Star Wars, inspired by "The Hero with a Thousand Faces" by Joseph Campbell -- who had a primary goal of fostering the creation of new mythologies for the postmodern world, to help lead our imbalanced civilization back to grace and understanding -- IS much more than a film franchise, it is one of the primary myths we have, our Western Opera, our Ring cycle, or our Odyssey. Princess Leia, with her symbolic spiral horn buns, is more than a princess: at the end of the first film, when she bestows the boons upon the brave heroes, she is a channel to the divine, a Goddess, above the heroes, and the judge of their bravery and worthiness. By Jedi, she is a princess/goddess who even kills her own slug-dragon - an astonishing, iconic act of feminine authority over the grotesque masculine.

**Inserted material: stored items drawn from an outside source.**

Machine-learning estimates, not calculations

Fm-3m Co2MnGa(110) on I41/amd YSi2(101) / ML-r2SCAN+rVV10 / separation work 3.04 J m⁻²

Estimates only: a machine-learned model predicted what each named method would give, and no value below is a calculation or measurement. Some random noise has been added.

Modelling the Cr/Si(111) heterointerface hosting interstitial H (remark: an idealized interface) with estimated r2SCAN, one finds that the interfacial segregation energy (energy at the preferred interface site, taking the semiconductor interior as zero) is about -1.27 eV.
As for the Ti_i defect in the interfacial region of TiGa3/Si(001) (remark: an idealized interface), the minimum segregation energy (interface minus semiconductor interior, at the most favourable site) with estimated r2SCAN comes out at -1.7 eV.
Using estimated r2SCAN, we find that the minimum segregation energy (interface minus semiconductor interior, at the most favourable site) for YNi on Ge(110) with one Se atom in place of a host Ge atom at the interface (remark: an idealized interface) is about -3.0 eV.
Based on estimated r2SCAN, the best-site segregation energy (interface minus semiconductor interior) for a single Pd interstitial sitting between the amorphous Ga2O3 film and the Si(001) surface (remark: an idealized interface; a learned potential made the glass) is estimated at -0.2 eV.
The estimated r2SCAN functional places the interfacial segregation energy for an interface between Ti5Sn3 (relaxed from COD 1541129) and Si(111) containing a substitutional Ge atom (remark: an idealized interface) at -0.5 eV.
For the W_i defect placed at the VGe2-on-Si(111) interface (remark: an idealized interface), the segregation energy at the estimated r2SCAN level of theory is -1.7 eV.
The predicted interface segregation energy (referenced to the dopant inside the semiconductor, negative if the best interface site attracts it) for the ZrCr2 (relaxed from COD 1524738)/Si(001) interface with one Te atom in place of a host Si atom (remark: an idealized interface), using estimated r2SCAN, is -1.65 eV.
At the estimated r2SCAN level, the interface segregation energy (referenced to the dopant inside the semiconductor, negative if the best interface site attracts it) for a single Mn interstitial at the buried interface of Sr-covered Si(110) (remark: an idealized interface) is about -2.17 eV.
The table lists the estimated r2SCAN bulk-to-interface segregation energy for NiGa on Si(111) with one Fe atom in an interstitial position at the interface (remark: an idealized interface) as -1.8 eV.
Modelling one Cl atom in an interstitial position at an interface site in the LaPb3/Ge(001) stack (remark: an idealized interface) with estimated r2SCAN, one finds that the interfacial segregation energy is about -4.1 eV.
Turning to an interstitial Cl atom in the interfacial region of Pd/Si(111) (remark: an idealized interface), the estimated r2SCAN dopant segregation energy (best interface site relative to the semiconductor interior, negative if the interface is preferred) amounts to -2.9 eV.
Machine-learning estimates, not calculations

HfO2 (space group P21/c), diffusing As interstitials in charge state +5, monoclinic by ML-predicted r2SCAN -> migration barrier 2.83 eV
alpha-Al2O3 (space group R-3c), As on O's site next to Cu on Al's site by ML-HSE06 -> binding energy (positive if they attract) (between neutral defects) 3.15 eV
diamond-cubic Ge (space group Fd-3m), Li_i-Li_i complex by surrogate HSE06 -> binding energy evaluated at the conduction band's bottom 0 eV
4H-SiC (space group P63mc), one Co atom in an interstitial position adjacent to a single Ni interstitial by ML-predicted HSE06 -> complex binding energy with E_F at the conduction band's bottom 0.87 eV
monoclinic ZrO2, As on the O sublattice as a nearest neighbour of the B-on-Zr substitution by estimated HSE06 (remark: shallow levels aren't counted) -> transition level above valence band (+7/+6) 0.3 eV
GaAs, Cl_As bound to a nearest-neighbour As vacancy, q = +3, zinc-blende by estimated HSE06 -> long-range migration barrier 2.4 eV
diamond cubic Si (space group Fd-3m), Na interstitial as a nearest neighbour of N at an interstitial site by estimated HSE06 -> pair binding energy (N_i(+1) + Na_i(+1) → N_i–Na_i(+2)) 0.16 eV
HfZrO4 (space group Pc), nearest-neighbor pair of a La_Hf substitution and Cu replacing a Zr atom, an ordered alloy by surrogate HSE06 (remark: shallow levels aren't counted) -> position of the +1/0 level above the VBM 0.58 eV
rutile GeO2, B on Ge's site next to interstitial Cl by ML-predicted HSE06 -> binding energy in the neutral charge state 4.78 eV
litharge-type SnO, single Al atom replacing Sn with one Sc atom in place of a host Sn atom as its nearest neighbour by surrogate HSE06 (remark: shallow levels aren't counted) -> transition level above valence band (0/-1) 0.56 eV
bixbyite In2O3 (space group Ia-3), interstitial O and a vacancy on the In sublattice side by side by surrogate HSE06 -> complex binding energy, v_In(0) + O_i(0) → v_In–O_i(0) 1.52 eV
cubic diamond (C), nearest-neighbor pair of the C vacancy and Bi replacing a C atom by ML-HSE06 -> fixed-charge binding energy for Bi_C(+1) + v_C(0) → Bi_C–v_C(+1) 8.95 eV
CdTe, Cd-site Cu with an adjacent Cd vacancy in charge state -1, zinc-blende by estimated r2SCAN -> migration barrier 1.39 eV
CaF2 (space group Fm-3m), Si on Ca's site next to Ti on Ca's site by ML-HSE06 -> pair binding energy at total charge +3 0.02 eV
tetragonal SrTiO3, first-neighbour pair formed by Y on the Sr sublattice and Mn substituting for Sr by estimated HSE06 -> binding energy (positive if they attract) (Mn_Sr(+2) + Y_Sr(+1) → Mn_Sr–Y_Sr(+3)) -0.07 eV
wurtzite BeO, Si_Be substitutional defect in the first coordination shell of a single O vacancy by estimated HSE06 (remark: shallow levels aren't counted) -> location of ε(-1/-2) above the valence band edge 7.34 eV
zinc-blende InP (space group F-43m), O at a P site next to the P vacancy by ML-HSE06 (remark: shallow levels aren't counted) -> CBM-referenced depth of ε(+2/0) 0.61 eV
InGaZnO4 (space group P2/m), Mg_In substitutional defect adjacent to an extra O atom between lattice sites, an ordered alloy by estimated HSE06 -> neutral complex dissociation energy 1.3 eV
β-Ga2O3, first-neighbour pair formed by the O vacancy and I occupying one O site by ML-HSE06 -> fixed-charge binding energy for I_O(+3) + v_O(+2) → I_O–v_O(+5) -0.74 eV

Surrogate-model predictions

hexagonal Mg(0001) grown on cubic ScPd3(111)
functional: ML-r2SCAN+rVV10
work of interfacial separation: 2.56 J/m^2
Estimated by a model fitted to DFT

Within ML-r²SCAN+rVV10, P4/mbm Ta3B2(110) on R-3c IrF3(0001) (remark: this method failed a lab check: work of separation) is found to have a separation work of 5.49 J m-2.
a RuO2(100)/cubic GaN(100) junction was studied in ML-r²SCAN+rVV10 (remark: this method failed a lab check: work of separation), where its separation work equals 3.95 J m-2.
Estimates for ideal, clean interfaces

crystal, theory, remark, work of separation [J/m²]
InP (110) grown on MgRh₂O₄ (110), ML-estimated r2SCAN+rVV10, -, 2.52
Pb (100) grown on Li₂S (110), ML-estimated r2SCAN+rVV10, this method failed a lab check: work of separation, 0.39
These calculated values have been blurred a little, so none is exact

4H-SiC (P63mc), S on C's site next to a vacancy of C | approximate HSE06 | double donor level (2+/1+) above E_v 1.8 eV
HfO2 (Pca21), Mg on Hf's site next to interstitial H | approximate HSE06 | transition level (1-/3-) above E_v 4.99 eV
monoclinic zirconium(IV) oxide, Al_Zr-N_O associate | approximate HSE06 (remark: Al_Zr–N_O(+4) has rearranged away from the named sites) | transition level (4+/3+) above E_v 0.79 eV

Surrogate-model predictions

We ran ML-r2SCAN+rVV10 on P63/mmc C(0001) on P63/mmc Ru(0001) and found that its work of interfacial separation is 0.57 J/m2.
When the V(110)–IrO2(101) (rutile type) interface is calculated with ML-r2SCAN+rVV10 (remark: this method has passed no lab check, and failed one on pairs that react), the work of separation (WoS) is 6.3 J/m2.
When SrMg(100) (Pm-3m) on PdGa(110) (P213) is calculated with ML-r2SCAN+rVV10, the work of interfacial separation is 2.67 J/m2.
We ran ML-r2SCAN+rVV10 on Ti5Al2C3(0001) (R-3m) on ScGe(010) (Cmcm) and found that its work of interfacial separation is 2.87 J/m2.
We ran ML-r2SCAN+rVV10 on the Ru(0001)–Zr-terminated SrZrO3(101) (orthorhombic perovskite type) interface (remark: this method failed a lab check: a work of adhesion's change between two substrates) and found that its work of separation (WoS) is 1.61 J/m2.
We ran ML-r2SCAN+rVV10 on Li(110) (Im-3m) on LaMg2(110) (Fd-3m) and found that its work of interfacial separation is 1.28 J/m2.
We ran ML-r2SCAN+rVV10 on Fe(110) (Im-3m) on YRh2(100) (Fd-3m) and found that its work of interfacial separation is 3.57 J/m2.
When La2O2Te(101) (I4/mmm) on NaYS2(0001) (R-3m) is calculated with ML-r2SCAN+rVV10, the work of interfacial separation is 1.31 J/m2.
When P63/mmc Ti(0001) on Pnma LaYO3(110) is calculated with ML-r2SCAN+rVV10 (remark: this method failed a lab check: work of separation), the work of interfacial separation is 2.16 J/m2.
We ran ML-r2SCAN+rVV10 on NiAl(110) (Pm-3m) on Ti9Se2(100) (Pbam) and found that its work of interfacial separation is 3.5 J/m2.
When Nb3Te(111) (Pm-3n) on Ba3SnO(100) (Pm-3m) is calculated with ML-r2SCAN+rVV10, the work of interfacial separation is 1.83 J/m2.
When Pm-3m Ti3InN(100) on Pm-3n Mo3Si(110) is calculated with ML-r2SCAN+rVV10, the work of interfacial separation is 4.15 J/m2.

Estimates for ideal, clean interfaces

Crystal  Functional  Remark  Result
TiN(001) on TaN-terminated TaN(10−11) (tungsten carbide type)  ML-predicted r2SCAN+rVV10  this method has passed no lab check, and failed one on pairs that react  reversible work per unit area to separate the interface into two free surfaces 2.17 J/m^2
hexagonal Pd2Si(11-21)/rhombohedral HgIn(11-20) stack  ML-predicted r2SCAN+rVV10  -  work per unit area to separate the interface into two free surfaces 1.77 J/m^2
cubic LaPb3(110)/tetragonal BaZrN2(001) stack  ML-predicted r2SCAN+rVV10  this method failed a lab check: work of separation  work per unit area to separate the interface into two free surfaces 0.76 J/m^2
hexagonal Cd(0001)/tetragonal AgGaS2(103) stack  ML-predicted r2SCAN+rVV10  this method failed a lab check: work of separation  work per unit area to separate the interface into two free surfaces 0.64 J/m^2
C15 MgCu2(100)/tetragonal WB(001) stack  ML-predicted r2SCAN+rVV10  -  work per unit area to separate the interface into two free surfaces 3.24 J/m^2
cubic TiNiSn(110)/tetragonal PbTiO3(100) stack  ML-predicted r2SCAN+rVV10  -  work per unit area to separate the interface into two free surfaces 1.83 J/m^2
Pnma CaSnO3(001) on Fd-3m Si(110)  ML-predicted r2SCAN+rVV10  -  work per unit area to separate the interface into two free surfaces 2.67 J/m^2
orthorhombic ZrSi(010)/β′-TaRu(101) stack  ML-predicted r2SCAN+rVV10  -  work per unit area to separate the interface into two free surfaces 3.87 J/m^2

Estimated by a model fitted to DFT

surrogate r2SCAN meta-GGA run on ZrO2 [P42/nmc], Ga migration by the interstitial mechanism, tetragonal, charge +1 finished: migration barrier = 1.58 eV
surrogate r2SCAN meta-GGA run on tetragonal SnO [P4/nmm, tetragonal], diffusion of interstitial vanadium, +1 charge state finished: migration barrier = 0.85 eV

Carrie Fisher was extraordinary in that she not only took on that role in the films and in our collective consciousness, but she wrote the story of her quest in her real life, to insanity and alienation and back again, and brought the boons of wisdom and humor and love back to us from that unendurable place (in part by publicly wrestling with and deepening the meaning of her fame as a Princess-Warrior-Goddess!), even in the form of perfecting screenplays -- without credit -- behind the scenes, bringing depth and intelligence to those mass dreams we share which we call Hollywood movies. She was a hero, in the oldest, deepest sense of the word, and if you are looking for role models, for leaders, for the real deal, look at her.